The commercial for the Saturn Vue offers a pithy indictment of our culture of bling in its slogan: “Rethink American. Rethink Excess.” Ironic, perhaps, in an ad touting the virtues of a hybrid SUV, but it reflects a growing unease among us about how runaway consumption threatens to devour us whole.
Nowhere is this culture of greed run amok more conspicuously on display than on MTV’s hit reality show My Super Sweet Sixteen. The series showcases all that is grotesque in status-obsessed parents today, but it also offers fair warning of the worse that is to come when their self-indulged progeny come of age. Consider 15-year-old Ava, who infamously threw a tantrum because her parents initially refused to buy her a Range Rover. If these children are our future, then the end of days is surely right around the corner.
The conspicuous displays on television are but extreme examples of a booming “coming of age” market that has marketing analysts salivating. Be it school proms, bar and bat mitzvahs or sweet sixteens, celebrating your child’s (most often, your daughter’s) entrance into adulthood has become big business. What was once a solemn rite of passage–or at least a sweet moment of parental nostalgia and teenage excitement–has turned into a spending extravaganza.

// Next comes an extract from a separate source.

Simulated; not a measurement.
{"material": "GaN with Dy on 8.33% of the cation sites, stress-free", "series": ["GaN with 4 X on cation sites, in a cell of 48 formula units, stress-free: the element X changes", "GaN with n Dy on cation sites, in a cell of 48 formula units, stress-free: the number n changes"], "method": "Plane-wave PAW DFT in our DFT code, with static nuclei, in a neutral periodic cell of 48 formula units, Ga44Dy4N48. Structures were searched with the learned potential PET-MAD, which also proposed the steps, and relaxed on r²SCAN+rVV10's forces at the k-point (¼, ¼, ¼). Values in r²SCAN, PBEsol and LDA are each relaxed again in that functional, on its own lattice, and HSE06's are single points on the r²SCAN+rVV10 structures. Energies, gaps and charges are taken on four k-points that include Γ, after a search for lower electronic states, which also tries spin in the main method, and in the others if the gap is narrow. A gap is between the last filled and the first empty level there, a defect's included. The smooth cutoff is centred at 570 eV, or 510 eV in HSE06. The cell's size and c/a are free, and it keeps its hexagonal or cubic shape. The cations are in one fixed quasi-random arrangement. The 4f shell of Dy is held in the core. Coordinations are Hoppe's effective ones, with their weighted bond lengths. The layered structure is the wurtzite's own cell, relaxed with each column's mean buckling held at zero, so it needn't be a minimum. Rock salt and zinc blende have a quasi-random arrangement of their own. Two cells' levels are lined up by the mean electrostatic potential at their N atoms. There is no vibrational, surface or interface energy.", "known_errors": ["The checks against measurements give mean differences, for r²SCAN+rVV10 unless another method is named. Our marks were set beforehand. A value's is in brackets, and changes between compositions or stresses have to be within 50% of their size, with 80% going the right way.", "The lattice constant a, against AlScN and GaScN films: 0.8% off on 13 values (mark 1%); the changes are 31% off; 9 of 9 go the right way. This met our marks.", "The ratio c/a, against AlScN, AlBN, GaScN and ZnMgO films: 0.9% off on 20 values (mark 1.5%); the changes are 33% off; 12 of 12 go the right way. This met our marks.", "The HSE06 gap, against AlScN, AlBN, AlYN and ZnMgO films: 12% off on 13 values (mark 10%); the changes are 39% off; 7 of 8 go the right way. This missed our marks.", "The dopant's share past which rock salt is lower than wurtzite, against where it first appears in films: 33% off on 4 values (mark 25%). This missed our marks. It's 49% against 35 to 40% in AlScN, 37% against 58% in ZnMgO, and 19% against 30% in AlCrN.", "Other dopants weren't checked, nor the effects of vacancies or strain.", "VASP's r²SCAN+rVV10 differs by 1% on 7 energies (of 339 meV per formula unit on average).", "In undoped crystals, on 33 energies (of 350 meV per formula unit on average), the differences from the RPA are 3% for r²SCAN+rVV10, 5% for r²SCAN, 9% for PBEsol, 6% for LDA and 4% for HSE06.", "A doped cell's stress-free phases are searched twice, the second time harder. In 48 random cases, whole runs with one of those searches each ended over 2 meV per formula unit apart in 9 of 158 phases, and their energies between phases differed by 0.4% on average, and 62 meV per formula unit at most. So a lower form may remain.", "Another quasi-random arrangement of the dopants changed 36 energies between phases by 5% on average, and 27 meV per formula unit at most."], "energy_over_the_wurtzite_phase_meV_per_formula_unit": {"layered hexagonal (held flat)": {"r²SCAN+rVV10": 419.5, "r²SCAN": 425.7, "PBEsol": 394.9, "LDA": 410.1, "HSE06": 421.8, "methods_agree_on_the_sign": "yes"}, "rock salt": {"r²SCAN+rVV10": 756.7, "r²SCAN": 811.6, "PBEsol": 717.4, "LDA": 732.4, "HSE06": 823.5, "methods_agree_on_the_sign": "yes"}, "zinc blende": {"r²SCAN+rVV10": 24.5, "r²SCAN": 24.8, "PBEsol": 21.6, "LDA": 20.7, "HSE06": 30.2, "methods_agree_on_the_sign": "yes"}}, "lowest_of_these": {"r²SCAN+rVV10": "wurtzite", "r²SCAN": "wurtzite", "PBEsol": "wurtzite", "LDA": "wurtzite", "HSE06": "wurtzite"}, "changes": {"from": "GaN, stress-free", "the layered hexagonal (held flat) phase's energy over the wurtzite phase's, in meV per formula unit": {"r²SCAN+rVV10": -70.7, "r²SCAN": -69.7, "PBEsol": -73.2, "LDA": -76.9, "HSE06": -67.9, "methods_agree_on_the_sign": "yes"}, "the rock salt phase's energy over the wurtzite phase's, in meV per formula unit": {"r²SCAN+rVV10": -134.6, "r²SCAN": -135.5, "PBEsol": -143.1, "LDA": -148.2, "HSE06": -131.6, "methods_agree_on_the_sign": "yes"}, "the zinc blende phase's energy over the wurtzite phase's, in meV per formula unit": {"r²SCAN+rVV10": 10.8, "r²SCAN": 10.8, "PBEsol": 10.0, "LDA": 9.9, "HSE06": 11.3, "methods_agree_on_the_sign": "yes"}, "the wurtzite phase's gap, in eV": {"r²SCAN+rVV10": -0.02, "r²SCAN": -0.02, "PBEsol": 0.0, "LDA": -0.01, "HSE06": -0.05, "methods_agree_on_the_sign": "too close to tell"}, "the wurtzite phase's last filled and first empty levels, in eV": {"HSE06": [-0.22, -0.28]}}, "phases": {"wurtzite": {"search": "PET-MAD relaxed 51 starts, of which 51 kept this phase, and r²SCAN+rVV10 refined 2.", "r²SCAN+rVV10": {"a_A": 3.231, "c_A": 5.214, "c_over_a": 1.614, "mean_u": 0.3792, "least_and_most_buckling_of_a_column_A": [0.49, 0.68], "volume_per_cation_site_A3": 23.57, "by_element": {"Ga": {"coordination": 4.0, "bond_A": 1.952, "bader_charge_e": 1.65}, "Dy": {"coordination": 4.0, "bond_A": 2.204, "bader_charge_e": 1.91}, "N": {"coordination": 3.9, "bond_A": 1.96, "bader_charge_e": -1.68}}}, "r²SCAN": {"a_A": 3.239, "c_A": 5.225}, "PBEsol": {"a_A": 3.236, "c_A": 5.222}, "LDA": {"a_A": 3.205, "c_A": 5.176}, "gap_eV": {"r²SCAN+rVV10": 2.35, "r²SCAN": 2.34, "PBEsol": 1.89, "LDA": 2.12, "HSE06": 3.21}}, "layered hexagonal (held flat)": {"r²SCAN+rVV10": {"a_A": 3.364, "c_A": 4.713, "c_over_a": 1.401, "mean_u": 0.5, "least_and_most_buckling_of_a_column_A": [0.0, 0.0], "volume_per_cation_site_A3": 23.1, "by_element": {"Ga": {"coordination": 3.6, "bond_A": 1.953, "bader_charge_e": 1.69}, "Dy": {"coordination": 4.6, "bond_A": 2.232, "bader_charge_e": 1.91}, "N": {"coordination": 3.5, "bond_A": 1.962, "bader_charge_e": -1.71}}}, "r²SCAN": {"a_A": 3.364, "c_A": 4.762}, "PBEsol": {"a_A": 3.371, "c_A": 4.716}, "LDA": {"a_A": 3.341, "c_A": 4.665}, "gap_eV": {"r²SCAN+rVV10": 1.75, "r²SCAN": 1.72, "PBEsol": 1.29, "LDA": 1.54, "HSE06": 2.55}, "last_filled_and_first_empty_levels'_shifts_from_the_wurtzite_phase_eV": {"HSE06": [0.61, -0.05]}}, "rock salt": {"search": "PET-MAD relaxed 51 starts, of which 51 kept this phase, and r²SCAN+rVV10 refined 2.", "r²SCAN+rVV10": {"a_A": 4.286, "volume_per_cation_site_A3": 19.68, "by_element": {"Ga": {"coordination": 5.8, "bond_A": 2.116, "bader_charge_e": 1.72}, "Dy": {"coordination": 6.0, "bond_A": 2.302, "bader_charge_e": 1.95}, "N": {"coordination": 5.7, "bond_A": 2.126, "bader_charge_e": -1.74}}}, "r²SCAN": {"a_A": 4.297}, "PBEsol": {"a_A": 4.293}, "LDA": {"a_A": 4.254}, "gap_eV": {"r²SCAN+rVV10": 1.1, "r²SCAN": 1.09, "PBEsol": 0.58, "LDA": 0.62, "HSE06": 1.82}, "last_filled_and_first_empty_levels'_shifts_from_the_wurtzite_phase_eV": {"HSE06": [0.38, -1.0]}}, "zinc blende": {"search": "PET-MAD relaxed 51 starts, of which 51 kept this phase, and r²SCAN+rVV10 refined 2.", "r²SCAN+rVV10": {"a_A": 4.552, "volume_per_cation_site_A3": 23.57, "by_element": {"Ga": {"coordination": 4.0, "bond_A": 1.952, "bader_charge_e": 1.64}, "Dy": {"coordination": 4.0, "bond_A": 2.201, "bader_charge_e": 1.89}, "N": {"coordination": 3.9, "bond_A": 1.961, "bader_charge_e": -1.66}}}, "r²SCAN": {"a_A": 4.562}, "PBEsol": {"a_A": 4.558}, "LDA": {"a_A": 4.516}, "gap_eV": {"r²SCAN+rVV10": 2.22, "r²SCAN": 2.22, "PBEsol": 1.77, "LDA": 1.99, "HSE06": 3.07}, "last_filled_and_first_empty_levels'_shifts_from_the_wurtzite_phase_eV": {"HSE06": [-0.01, -0.15]}}}, "r²SCAN+rVV10_structure_of_the_wurtzite_phase": {"cell_A": [[9.693, 0.0, 0.0], [0.0, 11.193, 0.0], [0.0, 0.0, 10.427]], "fractional_positions": {"Ga": "0.9990 0.0022 0.0002; 0.1650 0.2505 0.9987; 0.0016 0.1670 0.2508; 0.1577 0.4148 0.2467; 0.9940 0.9996 0.5007; 0.1599 0.2516 0.5006; 0.9997 0.1673 0.7496; 0.1631 0.4185 0.7536; 0.9982 0.5007 0.9999; 0.1643 0.7495 0.0001; 0.0027 0.6673 0.2505; 0.1595 0.9156 0.2459; 0.9931 0.4982 0.5013; 0.1585 0.7538 0.5006; 0.0006 0.6653 0.7498; 0.1623 0.9159 0.7562; 0.3321 0.0002 0.0027; 0.5005 0.2468 0.0051; 0.3294 0.1721 0.2472; 0.5066 0.4077 0.2496; 0.5068 0.2445 0.4957; 0.3306 0.1606 0.7538; 0.3311 0.5018 0.0102; 0.4957 0.7527 0.9946; 0.3287 0.6786 0.2480; 0.5017 0.9204 0.2452; 0.5060 0.7537 0.5065; 0.3276 0.6704 0.7521; 0.5009 0.9171 0.7550; 0.6687 0.0005 0.9995; 0.8340 0.2489 0.0001; 0.6701 0.1637 0.2498; 0.8365 0.4102 0.2509; 0.6748 0.9974 0.4996; 0.8337 0.2487 0.4998; 0.6689 0.1592 0.7489; 0.8390 0.4155 0.7515; 0.6690 0.4959 0.0018; 0.8390 0.7534 0.9971; 0.8388 0.9209 0.2499; 0.6777 0.4989 0.5041; 0.8355 0.7505 0.5053; 0.6720 0.6701 0.7524; 0.8362 0.9175 0.7509", "Dy": "0.3336 0.9995 0.4930; 0.5002 0.4115 0.7494; 0.3293 0.5039 0.4791; 0.6663 0.6692 0.2459", "N": "0.0005 0.0050 0.1866; 0.1639 0.2514 0.1850; 0.9981 0.1637 0.4396; 0.1401 0.4078 0.4304; 0.0004 0.0018 0.6895; 0.1673 0.2506 0.6907; 0.9998 0.1672 0.9373; 0.1661 0.4178 0.9433; 0.9962 0.5018 0.1869; 0.1629 0.7503 0.1861; 0.9977 0.6631 0.4399; 0.1431 0.9109 0.4305; 0.0002 0.4993 0.6897; 0.1627 0.7531 0.6896; 0.0005 0.6655 0.9368; 0.1645 0.9165 0.9441; 0.3298 0.0030 0.1953; 0.5014 0.2432 0.1909; 0.3306 0.1891 0.4312; 0.5241 0.4077 0.4396; 0.3297 0.9946 0.7058; 0.4994 0.2240 0.6806; 0.3326 0.1673 0.9423; 0.4964 0.4159 0.9607; 0.3333 0.5020 0.2048; 0.4813 0.7622 0.1771; 0.3333 0.6969 0.4337; 0.5243 0.9096 0.4301; 0.3160 0.5096 0.6910; 0.4998 0.7502 0.6956; 0.3304 0.6663 0.9405; 0.5007 0.9198 0.9414; 0.6702 0.9996 0.1864; 0.8360 0.2462 0.1883; 0.6720 0.1614 0.4372; 0.8344 0.4131 0.4384; 0.6694 0.9947 0.6888; 0.8323 0.2491 0.6887; 0.6669 0.1670 0.9381; 0.8346 0.4145 0.9387; 0.6709 0.4812 0.1855; 0.8537 0.7616 0.1818; 0.6689 0.6652 0.4578; 0.8350 0.9139 0.4384; 0.6864 0.5081 0.6896; 0.8377 0.7529 0.6929; 0.6677 0.6668 0.9452; 0.8343 0.9190 0.9376"}}, "run_times": ["one phase's search with PET-MAD, and its r²SCAN+rVV10 relaxations in our DFT code, 6 runs (96 atoms): 142 to 423 s each on 8 vCPUs (Intel Xeon).", "one route's r²SCAN+rVV10 relaxations and elastic bands in our DFT code, with starts and steps from PET-MAD (96 atoms): 1,577 s on 8 vCPUs (Intel Xeon).", "r²SCAN+rVV10 single points in our DFT code, with a search for lower electronic states and Bader charges (96 atoms): 1,019 s on 8 vCPUs (AMD EPYC).", "the phases, bands and saddle relaxed again in r²SCAN, in our DFT code, with steps from PET-MAD (96 atoms): 773 s on 8 vCPUs (Intel Xeon).", "r²SCAN single points in our DFT code, with a search for lower electronic states (96 atoms): 467 s on 8 vCPUs (Intel Xeon).", "the phases, bands and saddle relaxed again in PBEsol, in our DFT code, with steps from PET-MAD (96 atoms): 2,038 s on 8 vCPUs (Intel Xeon).", "PBEsol single points in our DFT code, with a search for lower electronic states (96 atoms): 1,463 s on 8 vCPUs (Intel Xeon).", "the phases, bands and saddle relaxed again in LDA, in our DFT code, with steps from PET-MAD (96 atoms): 608 s on 8 vCPUs (Intel Xeon).", "LDA single points in our DFT code, with a search for lower electronic states (96 atoms): 2,029 s on 8 vCPUs (Intel Xeon).", "HSE06 single points in our DFT code, with a search for lower electronic states (96 atoms): 3,660 s on 16 vCPUs (Intel Xeon)."]}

In such times, a book critiquing the commercialization of the quinceañera, a Latino tradition similar to the sweet sixteen, feels mandatory and inevitable. With a self-described mission to chronicle “how our traditions are remade in the USA, repackaged and sold back to us at a higher price,” Julia Alvarez’s Once Upon a Quinceañera offers the expected critique of commercialization, but she also points to the complex, contradictory and often bewildering relationships among tradition, materialism and identity.
The quinceañera is a lavish fiesta that marks a Latina girl’s entry into womanhood, usually held on her fifteenth birthday. As with other such celebrations, these too have been supersized to epic proportions, with the average price tag running at $5,000 for a night of limousines, stylists, caterers and, of course, the overpriced, outsized princess dress.
The dollar amounts spent on the quinceañera are comparable to other sweet sixteen parties, but that kind of expense can represent a staggering financial burden for the average Latino family. Parents often save for years for this special night, sometimes dooming themselves to a lifetime of debt for one night of overindulgence. What can be dismissed as the cupidity of upper-middle-class wannabes on MTV looks like financial suicide for a typical working-class family in Queens.
But the extravagant quinceañera is about a lot more than keeping up with the Rodriguezes. “It’s just something that comes to us from the past, that we want to give our children because it’s something we never had,” says unemployed carpenter Manuel Ramos in Alvarez’s book, explaining his decision to spend $3,000-plus on his daughter Monica’s quinceañera.